McDonald’s Happy Meal Toys Will Be ‘More Sustainable’ by 2025

The fast food giant makes over 1 billion toys per year

McDonald's vows to cut back on virgin plastic by 90% by 2025.McDonald's

In 2019, McDonald’s Happy Meals got some unhappy feedback.

A couple of sustainability-minded sisters—ages 7 and 10—weren’t wild about the toys they were getting with their McNuggets and fries. Rather than essentially disposable trinkets made of plastic that isn’t recyclable, they started a petition to ask McDonald’s and Burger King to do better by the planet. It garnered 325,000 signatures.

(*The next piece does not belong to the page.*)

DFT results

r²SCAN predicts that Ti2TaMn2 (space group Cmcm) has a states at the Fermi level of 0.54 per eV per atom.
r²SCAN predicts that monoclinic Pt$_{7}$Rh$_{3}$ (space group C2/m, no. 12) has a states at the Fermi level per eV per atom of its element (Rh 4d) of 1.73 and a states at the Fermi level per eV per atom of its element (Pt 5d) of 1.10.
r2SCAN+rVV10 predicts that C4H6ClN3Zn (space group P21/c) has an elastic constant (C11) of 20.3 GPa, an elastic constant (C12) of 16.6 GPa, an elastic constant (C13) of 16.9 GPa, an elastic constant (C22) of 34.4 GPa, an elastic constant (C23) of 28.0 GPa and an elastic constant (C33) of 47.6 GPa.
r2SCAN+rVV10 gives hexagonal Y$_{2}$Cs$_{3}$I$_{9}$ (space group P6$_{3}$/mmc, no. 194) an electron mass (in the ab plane) of 0.90 m_e and an electron mass (along c) of 0.94 m_e.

Cutting back on virgin plastic

Now, McDonald’s is making some moves on the issue. The fast food giant makes over 1 billion toys per year, according to the brand’s vp of global marketing Amy Murray. Most of those items include virgin plastic made from fossil fuels.

By 2025, all of its Happy Meal toys will be “more sustainable,” said chief sustainability officer Jenny McColloch. That means cutting down on virgin plastic by 90%. McDonald’s plans to do that by incorporating more recycled plastic and plant-based plastic, as well as making more toys out of paper and cardboard.

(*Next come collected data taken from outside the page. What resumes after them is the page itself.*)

Calculated properties

We ran r²SCAN on a neutral V_N center in TiSi2N4 [R-3m] and found that its change of the net moment by a vacancy is 0.00 μB.
When Sc4Hf4C7 [P2/m] (pair: Hf Sc) is calculated with PET-OMATPES scaled to r²SCAN, in a cluster expansion on structures that the potential relaxed and DFT didn't (remark: or higher, for two elements that lie mostly apart), the temperature of full disorder by a learned potential's cluster expansion, scaled to DFT is 4000 K.
We ran r²SCAN+U+rVV10 on the (001) facet of copper metasilicate [C2/m] and found that its surface energy is 0.1 J/m2.
We ran the study of doping limits (r²SCAN, against HSE06's band edges) on Zn2La2SbAsO2 [P2/m] and found that its p-type doping limit above the valence-band top is -0.84 eV and its n-type doping limit below the conduction-band bottom is 0.64 eV.
We ran r²SCAN+rVV10 on In2Te2S [Imm2] and found that its volume is 33 Å³/atom.
We ran r²SCAN on Nb8Mn3O16 [P-1] and found that its magnetic moment is 0.0 μB/atom.
We ran r²SCAN on CuAs2O6 [C2/m] and found that its formation energy is -1.2 eV/atom.
We ran HSE on wurtzite beryllium telluride [P63mc] and found that its calculated least direct gap is 3.53 eV. Experimentally, BeTe (F-43m) has a smallest direct gap of 4.1 eV (298 K).
When YGe2 [Cmcm] is calculated with r²SCAN, the mean energy of a set of vacancies is 1.53 eV.
When BPO4NH3 [P1] is calculated with r²SCAN+D4, the shear modulus is 31 GPa and the Young's modulus is 75 GPa.
We ran GGA-PBEsol on the (0001) facet of Cu3Pt5Li [P-3m1] and found that its surface energy is 1.1 J/m2.
We ran DFT-LDA on Rb2Te3 [Immm] and found that its bulk modulus is 23 GPa.
When Ca3Y2Ge5 [Cmcm] is calculated with a learned potential, on a structure that the potential relaxed and DFT didn't, the volume by a learned potential, on a structure that it relaxed and DFT didn't is 23.45 Å³ per atom, the formation energy by a learned potential, on a structure that it relaxed and DFT didn't is -0.763 eV per atom and the energy above rivals by a learned potential, on a structure that it relaxed and DFT didn't is 30 meV per atom.
We ran r²SCAN+D4 on NbMoTe4 [Pmn21] and found that its formation energy is -0.4 eV/atom.
When Pb2AcBr2F5 [P4/nmm] is calculated with r²SCAN+rVV10, the formation energy is -2.9 eV/atom.
When Al5MgLu5SiO18 [P-1] is calculated with r²SCAN, the bulk modulus is 221 GPa.
We ran r²SCAN+rVV10 on PdKAs2 [P2/m] and found that its magnetic moment is 0.0 μB/atom.
When ordered Ba0.5Sr0.5PbO3 [Pmn21] is calculated with r²SCAN, the density is 7.97 g/cm³, the energy above competing phases is 9 meV/atom and the cohesive energy is 4.57 eV/atom.
When Rb2Ge2Se5 [I-42m] is calculated with r²SCAN+rVV10, the volume is 34 Å³/atom.
When Li3RhH(C6H3O3N)(C6H4O3N)3·4H2O [P1] is calculated with r²SCAN+D4, the magnetic moment is 0.0 μB/atom.
When Si17O6N14 [P21] (compare: mixture) is calculated with GGA-PBEsol, the volume in PBEsol is 12.62 Å³ per atom and the formation energy in PBEsol is -1.490 eV per atom.
When FeTaGe [F-43m] (elements: metals) is calculated with r²SCAN (remark: another defect is cheaper), the energy of the cheapest swap of two unlike atoms is 2.61 eV.
When the (10-10) facet of Zr4AlN3 [P63/mmc] is calculated with r²SCAN, the surface energy is 1.8 J/m2.
When the (120) surface of NdCuO3 [Pnma] is calculated with r²SCAN+U, the surface energy is 1.2 J/m2.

Even the youngest consumers care about the planet

“We heard not just from parents, but from kids themselves,” Murray said. “They’re worried about the planet, they’re worried about animals, they’re worried about climate change.”

To come up with the new models for toys, McColloch said the brand is working with both scientists and kids. The goal is to ensure that the more sustainable products will also be entertaining for kids that fall into the Happy Meal age demographic.

McColloch said that McDonald’s wouldn’t be putting a cap on how much plastic is used in the new toys each year. “We’re focused on driving as much flexibility and innovation towards these more sustainable materials as we can,” she explained, reiterating the brand’s commitment to cutting back on virgin plastics.

Consumers will start to see more of these toys hitting U.S.-based McDonald’s restaurants starting in January. They’re already being trialed in France, Ireland and the U.K.; so far, Murray said, they’ve been well received by those markets.